Good questions. Gabix, if you are asking if the superscripts are styles or directly formatted, the answer is that they are directly formatted.

I am using LibreOffice 5.4 and Windows 10.

David, I have not had problems using the Alternate Find and Replace extension, if that is what you mean. The problem is that I don’t know the codes or expressions needed to do what I want.

@catbill - the syntax for searching for footnote anchors is in that Q&A I linked, but here’s the AltSearch help page which also provides examples. IF you ccould convince AltSearch to work (I can’t on the machine I’m presently using), the it should be possible to construct some regex to help you. Let us know how you get on!

Fortunately, searching for superscripts finds each set of references. For example, it highlights (5,7,9-11). That is great. However, I am stuck on how to specify that the superscripts should be followed by a period (or semi-colon). It seems that this should be relatively simple, but I can’t figure out to do it.
Also, once this is figured out, is there anything tricky about specifying that the replacement should have the period before the superscript?

The problem with the inbuilt search engine is that if you spec superscript, it will apply it to all the items in the search term. So I don’t see a way to search for a superscript number followed by a normal punctuation mark. Which suggests a macro is necessary.

Thanks, paul1149. I am not quite sure what you are saying, but to be clear, I want the search to apply to all of the items in the search term. I do not want to search for a specific number.
Currently, the text looks like this: (5,7,12-14).
The parentheses and numbers are superscripts.

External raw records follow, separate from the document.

Relaxed point defects in Mg4Se3S (R3m)

Each is one defect in a periodic cell, named by the atoms that it adds and removes. Nearby atoms may have rearranged, and its site needn't be the most stable one. Unless it was free, the lattice is the bulk crystal's, which may come from another functional.

Ir in place of one Mg atom (IrMg27S7Se21, charge +1, atomic moments summing to 1.5 μB), loosely relaxed in r2SCAN+rVV10:
56
Lattice="-10.3502 -3.5854 0 -8.2802 7.1708 0 -2.07 -1.1951 -13.5403" pbc="T T T"
Mg -14.482 -1.187 -13.526
Mg -6.223 -1.186 -13.538
Mg -16.546 2.412 -13.477
Mg -12.403 2.402 -13.474
Mg -8.279 2.417 -13.485
S -10.356 -3.578 -12.82
S -16.538 0.017 -12.791
S -12.408 0.002 -12.803
S -8.287 0.016 -12.808
S -4.147 0.002 -12.821
S -14.465 3.614 -12.753
S -10.356 3.621 -12.748
Mg -10.354 -3.564 -10.389
Mg -16.517 0.047 -10.359
Mg -12.407 0.034 -10.364
Mg -8.305 0.051 -10.37
Mg -4.146 0.119 -10.4
Mg -14.509 3.637 -10.31
Mg -10.322 3.644 -10.311
Se -12.409 -2.36 -9.483
Se -8.309 -2.341 -9.482
Se -6.222 1.239 -9.48
Se -8.238 4.815 -9.464
Se -14.453 1.249 -9.425
Se -10.367 1.258 -9.438
Se -12.418 4.918 -9.358
Mg -12.461 -2.439 -6.943
Mg -8.409 -2.448 -6.947
Mg -14.511 1.229 -6.871
Mg -10.35 1.208 -6.891
Mg -6.15 1.154 -6.941
Mg -8.184 4.635 -6.932
Ir -12.423 4.742 -6.886
Se -6.208 -1.345 -6.099
Se -10.344 5.812 -6.092
Se -14.472 -1.195 -5.999
Se -10.427 -1.203 -6.011
Se -8.232 2.277 -5.98
Se -16.594 2.375 -5.97
Se -12.42 2.507 -5.885
Mg -6.198 -1.26 -3.444
Mg -10.365 -1.22 -3.439
Mg -16.582 2.363 -3.398
Mg -8.26 2.352 -3.406
Mg -4.157 2.378 -3.421
Mg -10.377 5.91 -3.435
Mg -12.42 2.398 -3.273
Se -10.391 -3.612 -2.581
Se -8.268 -0.052 -2.589
Se -12.426 -0.021 -2.554
Se -4.149 -0.031 -2.586
Se -14.517 3.566 -2.503
Se -10.315 3.559 -2.502
Se -6.213 3.57 -2.514
Mg -10.356 -3.578 -0.003
Mg -8.272 0.001 -0.008

Ir in place of one Mg atom (IrMg27S7Se21, charge +3), loosely relaxed in r2SCAN+rVV10:
56
Lattice="-10.3502 -3.5854 0 -8.2802 7.1708 0 -2.07 -1.1951 -13.5403" pbc="T T T"
Mg -14.503 -1.214 -13.527
Mg -6.239 -1.184 -13.483
Mg -2.075 -1.192 -13.528
Mg -16.558 2.37 -13.51
Mg -12.419 2.361 -13.49
Mg -8.301 2.401 -13.496
S -10.343 -3.597 -12.837
S -16.562 -0.011 -12.805
S -12.426 -0.031 -12.833
S -8.308 0.007 -12.814
S -4.15 -0.031 -12.78
S -14.474 3.59 -12.781
S -10.39 3.609 -12.762
Mg -10.338 -3.592 -10.417
Mg -16.565 -0.015 -10.39
Mg -12.43 -0.042 -10.416
Mg -8.315 0.004 -10.401
Mg -4.158 0.125 -10.382
Mg -14.626 3.488 -10.379
Mg -10.233 3.522 -10.366
Se -12.406 -2.426 -9.481
Se -8.289 -2.37 -9.474
Se -14.482 1.152 -9.46
Se -10.394 1.177 -9.48
Se -6.245 1.183 -9.46
Se -8.266 4.794 -9.456
Se -12.443 4.761 -9.242
Mg -8.384 -2.449 -6.965
Mg -12.459 -2.283 -6.979
Mg -10.258 1.141 -6.977
Mg -14.653 1.224 -6.951
Mg -6.126 1.335 -6.955
Mg -8.249 4.646 -6.945
Ir -12.452 4.745 -6.885
Se -6.057 -1.256 -6.052
Se -12.437 2.529 -6.054
Se -10.54 5.871 -6.06
Se -10.383 -1.201 -5.999
Se -14.447 -1.115 -5.957
Se -8.257 2.305 -5.975
Se -16.668 2.402 -5.972
Mg -10.366 -1.206 -3.42
Mg -16.608 2.369 -3.391
Mg -8.249 2.365 -3.391
Mg -4.165 2.437 -3.37
Mg -6.171 -1.22 -3.261
Mg -12.415 2.407 -3.261
Mg -10.406 5.947 -3.266
Se -10.393 -3.588 -2.578
Se -12.414 0.003 -2.569
Se -8.276 -0.036 -2.605
Se -14.518 3.558 -2.558
Se -4.146 0.042 -2.526
Se -10.321 3.561 -2.538
Se -6.233 3.596 -2.515
Mg -8.281 -0.016 -0.011

Ir in place of one Mg atom (IrMg27S7Se21, charge -1, atomic moments summing to 1.6 μB), loosely relaxed in r2SCAN+rVV10:
56
Lattice="-10.3502 -3.5854 0 -8.2802 7.1708 0 -2.07 -1.1951 -13.5403" pbc="T T T"
Mg -14.487 -1.205 -13.522
Mg -10.376 -1.212 -13.52
Mg -2.115 -1.209 -13.518
Mg -6.197 -1.134 -13.491
Mg -12.372 2.392 -13.49
Mg -8.299 2.356 -13.519
Mg -16.564 2.382 -13.199
S -14.42 3.639 -12.927
S -10.443 -3.574 -12.822
S -16.582 -0.097 -12.83
S -12.428 0.008 -12.792
S -8.308 -0.023 -12.783
S -4.136 0.02 -12.773
S -10.327 3.583 -12.769
Ir -15.264 3.105 -10.839
Mg -10.225 -3.642 -10.395
Mg -16.55 0.138 -10.403
Mg -4.134 -0.067 -10.296
Mg -12.408 -0.025 -10.343
Mg -8.231 0.021 -10.333
Mg -10.465 3.627 -10.297
Se -12.368 -2.425 -9.488
Se -10.339 1.188 -9.453
Se -6.181 1.269 -9.472
Se -12.571 4.728 -9.493
Se -8.235 -2.389 -9.439
Se -14.466 1.202 -9.42
Se -8.326 4.754 -9.428
Mg -12.396 4.803 -6.988
Mg -12.368 -2.385 -6.937
Mg -8.189 -2.38 -6.873
Mg -10.339 1.217 -6.891
Mg -6.172 1.215 -6.917
Mg -14.442 1.257 -6.855
Mg -8.25 4.805 -6.88
Se -14.435 -1.167 -6.03
Se -10.296 -1.187 -6.024
Se -6.15 -1.161 -5.954
Se -16.527 2.412 -5.953
Se -8.249 2.403 -6.008
Se -10.331 5.993 -6.008
Se -12.377 2.439 -5.948
Mg -10.33 -1.194 -3.454
Mg -8.269 2.393 -3.451
Mg -4.119 2.397 -3.46
Mg -6.18 -1.225 -3.378
Mg -16.515 2.415 -3.371
Mg -12.434 2.431 -3.371
Mg -10.347 5.978 -3.446
Se -10.352 -3.582 -2.552
Se -12.397 0.004 -2.56
Se -8.267 0.008 -2.552
Se -6.198 3.578 -2.555
Se -4.115 0.025 -2.532
Se -10.319 3.597 -2.529
Se -14.482 3.592 -2.398

Ir in place of one Mg atom (IrMg27S7Se21, charge -3), relaxed in r2SCAN+rVV10:
56
Lattice="-10.3502 -3.5854 0 -8.2802 7.1708 0 -2.07 -1.1951 -13.5403" pbc="T T T"
Mg -14.549 -1.167 -13.473
Mg -10.38 -1.212 -13.528
Mg -2.26 -1.184 -13.532
Mg -12.273 2.293 -13.523
Mg -8.254 2.509 -13.529
Mg -6.411 -1.33 -13.083
Mg -16.512 2.644 -13.075
S -14.251 3.475 -13.013
S -10.568 -3.582 -12.943
S -8.429 0.166 -12.936
S -12.43 -0.056 -12.79
S -4.257 0.042 -12.77
S -16.567 0.072 -12.766
S -10.319 3.627 -12.8
Ir -15.4 4.128 -11.067
Mg -9.876 -3.578 -10.573
Mg -8.051 -0.428 -10.574
Mg -4.071 -0.062 -10.314
Mg -16.506 0.002 -10.306
Mg -12.45 0.008 -10.3
Mg -10.419 3.58 -10.317
Se -12.27 -2.451 -9.566
Se -10.236 1.121 -9.581
Se -6.203 1.143 -9.517
Se -14.494 1.29 -9.526
Se -12.549 4.714 -9.547
Se -8.275 4.795 -9.513
Se -8.349 -2.355 -9.029
Mg -12.359 -2.429 -7.025
Mg -6.167 1.143 -6.973
Mg -14.456 1.172 -7.023
Mg -10.32 1.153 -7.035
Mg -12.407 4.742 -7.044
Mg -8.243 4.805 -6.966
Mg -8.187 -2.428 -6.592
Se -8.245 2.373 -6.084
Se -14.436 -1.23 -6.039
Se -10.354 -1.192 -5.953
Se -12.383 2.363 -6.025
Se -10.339 5.953 -6.028
Se -6.085 -1.185 -5.88
Se -16.509 2.296 -5.901
Mg -4.132 2.33 -3.452
Mg -8.253 2.381 -3.515
Mg -10.391 -1.18 -3.402
Mg -12.468 2.432 -3.431
Mg -10.428 5.976 -3.44
Mg -6.13 -1.205 -3.31
Mg -16.518 2.415 -3.344
Se -10.397 -3.598 -2.583
Se -8.28 0.002 -2.588
Se -10.312 3.557 -2.601
Se -6.194 3.58 -2.581
Se -12.456 0.03 -2.535
Se -4.12 0.026 -2.391
Se -14.486 3.601 -2.394

Ir in place of one Mg atom (IrMg27S7Se21, charge -2, atomic moments summing to 0.8 μB), loosely relaxed in r2SCAN+rVV10:
56
Lattice="-10.3502 -3.5854 0 -8.2802 7.1708 0 -2.07 -1.1951 -13.5403" pbc="T T T"
Mg -8.277 2.337 -13.47
Mg -12.308 2.541 -13.491
Ir -12.418 -3.643 -13.303
S -10.103 -3.609 -12.853
S -4.392 -0.052 -12.866
S -16.442 -0.126 -12.847
S -8.429 -0.072 -12.839
S -14.493 3.567 -12.809
S -10.255 3.553 -12.772
S -12.438 0.206 -12.745
Mg -10.433 -3.655 -10.488
Mg -4.053 -0.066 -10.504
Mg -16.536 -0.06 -10.428
Mg -8.301 -0.059 -10.421
Mg -10.319 3.547 -10.411
Mg -14.509 3.589 -10.372
Mg -12.414 0.043 -10.339
Se -12.421 -2.373 -9.459
Se -8.333 -2.44 -9.46
Se -6.186 1.121 -9.519
Se -12.398 4.749 -9.463
Se -8.246 4.745 -9.454
Se -14.518 1.2 -9.423
Se -10.317 1.169 -9.402
Mg -6.214 1.195 -6.968
Mg -12.411 -2.368 -6.893
Mg -8.314 -2.397 -6.907
Mg -14.53 1.232 -6.86
Mg -10.336 1.169 -6.857
Mg -12.387 4.812 -6.909
Mg -8.276 4.806 -6.902
Se -6.218 -1.193 -6.052
Se -14.508 -1.18 -6.023
Se -12.412 2.412 -6.03
Se -8.262 2.408 -6.017
Se -10.353 -1.206 -5.927
Se -16.593 2.419 -5.906
Se -10.328 6.01 -5.947
Mg -6.245 -1.16 -3.471
Mg -12.388 2.449 -3.461
Mg -8.271 2.457 -3.435
Mg -4.149 2.452 -3.436
Mg -10.353 -1.214 -3.293
Mg -16.645 2.49 -3.279
Mg -10.272 6.1 -3.319
Se -4.18 0.04 -2.618
Se -12.428 0.075 -2.599
Se -8.276 0.075 -2.594
Se -14.462 3.623 -2.597
Se -10.337 3.66 -2.559
Se -6.206 3.632 -2.54
Se -10.356 -3.489 -2.219
Mg -12.093 -0.196 -0.022
Mg -8.637 -0.177 -0.02
Mg -4.323 -0.047 -0.04
Mg -14.399 3.432 -0.018

Ir in place of one Mg atom (IrMg27S7Se21, atomic moments summing to 2.3 μB), loosely relaxed in r2SCAN+rVV10:
56
Lattice="-10.3502 -3.5854 0 -8.2802 7.1708 0 -2.07 -1.1951 -13.5403" pbc="T T T"
Mg -14.49 -1.191 -13.527
Mg -10.348 -1.194 -13.518
Mg -6.208 -1.178 -13.506
Mg -2.07 -1.194 -13.522
Mg -16.572 2.387 -13.504
Mg -12.411 2.387 -13.501
Mg -8.281 2.394 -13.522
S -10.353 -3.581 -12.791
S -16.561 -0.001 -12.795
S -12.42 -0.002 -12.795
S -8.28 0.007 -12.793
S -4.135 0.006 -12.796
S -14.491 3.59 -12.801
S -10.347 3.589 -12.789
Mg -16.579 0.024 -10.354
Mg -12.418 0 -10.355
Mg -8.247 0.004 -10.352
Mg -4.145 0.001 -10.355
Ir -14.488 3.579 -10.417
Mg -10.342 -3.59 -10.349
Mg -10.368 3.561 -10.348
Se -12.417 -2.394 -9.455
Se -8.243 -2.402 -9.469
Se -14.492 1.225 -9.472
Se -10.337 1.17 -9.452
Se -12.454 4.766 -9.467
Se -6.192 1.22 -9.448
Se -8.307 4.78 -9.447
Mg -12.422 -2.404 -6.892
Mg -8.258 -2.411 -6.888
Mg -14.49 1.202 -6.891
Mg -10.347 1.177 -6.888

The period is normal text, not superscript. All I want to do is move the period so that it comes before the superscript, not after.

This is how I see it. Because the LO search engine applies formatting to the whole search string, you cannot search for a superscript followed by anything not superscript. Therefore that is out. If the trailing character was superscript, you could use this:

With Regex enabled,

Search string: (.*)([\.?!;,])

search string properties: None,
superscript, automatic

Replace string: $2$1

But that won’t work in your case, because it isn’t.

Now, there may be a workaround. If the only numbers in parentheses and followed by punctuation are the references you want to hit, you could use this search:

Search string: (\([0-9,-]*\))([\.?!,;])

Replace string: $2$1

[x] Regex enabled.

But if there are other numbers in parentheses followed by those punctuations, then it will catch them as well.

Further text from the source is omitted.